As I drove back to the office from a luncheon featuring one of the candidates for Michigan’s governor this fall, my eye fell on a brightly colored bumper sticker made up to resemble a campaign sticker. The message was simply “Elect Jesus the King of Your Life.” While I might otherwise squirm a bit at such sentiments (see my post Trivial Jesus), I recognize that life is largely about how we each respond to the allure of various things, phenomena,–or perhaps even other people–that pull us into varying levels of loyalty. The Jesus of the Gospels seems to have given voice to that when he spoke of the impossibility of serving two masters. You can’t do it, he said. We possess the capacity for only so much devotion, and we must be careful how we assign it.
The Brief Statement of Faith of the Presbyterian Church (USA) speaks of our human tendency to “accept lies as truth” even as we blur the image of God in ourselves and the social order we create and maintain. Humans are continually searching for meaning, and perhaps many are lured into looking for affirmation in all the wrong places. Sometimes the error is obvious, but the dilatory effects of misplaced worship is often much more subtle.

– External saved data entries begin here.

Properties predicted by machine learning for real and hypothetical materials.

We ran ML-DFT (r2SCAN) on the (11-20) surface of PaVSiO6 (P312) and found that its valence band maximum below the vacuum level is 5.00 eV.
We ran ML-r²SCAN+rVV10 with HSE06 band edges on a tetragonal ZrS(001)/cubic PtP2(100) stack (remark: this method failed a lab check) and found that its ΦBn is 0.96 eV.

Output of a DFT surrogate for possibly hypothetical materials (not first-principles results):

ML-r2SCAN+rVV10 with HSE06 band edges gives orthorhombic perovskite-structured SrHfO3 (001) with an Ir (111) overlayer a Schottky barrier Φ_n of 2.63 eV.

ML-r2SCAN+rVV10 with HSE06 band edges gives orthorhombic perovskite-structured YAlO3 (100) with a CoAl (110) overlayer a Schottky barrier Φ_n of 3.23 eV.

ML-r2SCAN+rVV10 with HSE06 band edges predicts that rutile-structured ZnF2 (110) with a Ti (0001) overlayer has a Schottky barrier Φ_n of 1.13 eV.

ML-r2SCAN+rVV10 with HSE06 band edges gives Ag(111) on BaO(001) (rock salt structure) a Schottky barrier Φ_n of 2.05 eV.

ML-r2SCAN+rVV10 with HSE06 band edges gives BaO-terminated cubic perovskite-structured BaSnO3 (001) with a TiAl (101) overlayer a Schottky barrier Φ_n of -0.71 eV.

ML-r2SCAN+rVV10 with HSE06 band edges predicts that La-terminated X1 oxyorthosilicate-structured La2SiO5 (010) with a Sn (100) overlayer has a Schottky barrier Φ_n of 2.42 eV.

ML-r2SCAN+rVV10 with HSE06 band edges predicts that rock salt-structured NaF (110) with a Sn (100) overlayer has a Schottky barrier Φ_n of 3.46 eV.

ML-r2SCAN+rVV10 with HSE06 band edges predicts that trigonal boria-structured B2O3 (01−11) with a Co (0001) overlayer has a Schottky barrier Φ_n of 3.38 eV.

ML-r2SCAN+rVV10 with HSE06 band edges predicts that Ca-terminated orthorhombic perovskite-structured CaZrO3 (010) with a Fe (110) overlayer has a Schottky barrier Φ_n of 1.58 eV.

ML-r2SCAN+rVV10 with HSE06 band edges predicts that SiC (11−20) (4H type) with a Ni (001) overlayer has a Schottky barrier Φ_n of 1.63 eV.

ML-r2SCAN+rVV10 with HSE06 band edges predicts that Ru(0001) on Ta2O5(100) (B-type pentoxide structure) has a Schottky barrier Φ_n of 1.21 eV.

ML-r2SCAN+rVV10 with HSE06 band edges gives rock salt-structured LiF (001) with a Fe (110) overlayer a Schottky barrier Φ_n of 5.75 eV.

Machine-learning estimates (not first-principles results):

At the ML-r2SCAN level, a MoSi3(120) slab (Pbcm) shows a work function φ of 4.61 eV. According to ML-r²SCAN with HSE06's shift, glassy yttrium niobium oxide (Nb/(Y+Nb) = 0.29) (remark: a learned potential made the glass; this method failed a lab check) has an estimated Tauc gap energy E_T of 4.57 eV. According to ML-r²SCAN+rVV10 with HSE06 band edges, P4/nmm CaHBr(001) on P4mm BaTiO3(100) has a ΔE_v (CaHBr relative to BaTiO3) of -0.62 eV. At the ML-r²SCAN with HSE06 band edges level, the oxygen self-interstitial (O_i) in Ca2PdSnO6 (P21/c) (remark: further charges may be stable) shows a (-/0) CTL above the VBM of 2.30 eV. According to ML-r2SCAN, Mg10(PO4)6Se (P-3) has an estimated E_g of 4.54 eV. According to ML-r2SCAN, Al2Mo4Bi3P (P-4m2) has a plasma energy of 2.87 eV. At the ML-r²SCAN+rVV10 level, IrO2(110)/monolayer BiOCl shows an unrelaxed interfacial cleavage energy of 0.82 J m-2. According to ML-r²SCAN+rVV10, AuRu11O48 (P1) has an estimated E_g of 0.69 eV.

Values estimated by a neural network for known or invented materials (not first-principles results).

At the ML-r2SCAN level, SrLiSn3 (space group #107) shows a vibrational free energy (600 K) of -225 meV/atom.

We accept those lies perpetuated by our culture and commended to us by others as normative–not because we intentionally rebel against devotion to God–but because we so easily fall victim to the attraction of “all the vain things that charm me most” as the old hymn reminds us. The divisive and polarizing effect of postmodern American politics keeps us culpable, it seems. That tendency to easy identification of the demonized “other” is just so convenient. If we embrace the conviction that all of creation is essentially good, then we can see the fundamental error of casting those with whom we do not agree as somehow evil. I must be reminded of that often.
But that to which we assign loyalty is often much more subtle in its allure and insidious in the effect it has on our very souls. Some of that which draws us away from God is obvious: money, power, position, reputation, greed, etc. We may even convince ourselves that these things do not hold power over us and that we merely use them for a greater good. We may find, after some introspection, that we have duped ourselves. Often we just don’t get it.
In this season of stewardship campaigns, I have been thinking about the notion of loyalty to God that finds expression in the ways we set our priorities, especially the way we handle our money. The postmodern church seems to have fallen victim to the consumerist mindset that regards offerings as payment for services rendered. It follows that we render unto God only to the extent that we have received value-added returns from the church in the form of experiences that do not threaten our sense of self. That which challenges our comfort is more often met with a resistance to giving, rather than giving which is cheerful. The church has fallen into the business of selling something (entertainment?) that would not qualify even as cheap grace in the struggle to pay our bills.
Perhaps electing Jesus as the king of our lives is a conscious and deliberate selection we all need to make. How would that consciousness change our giving behavior? More to the point, how do we preachers get that message across?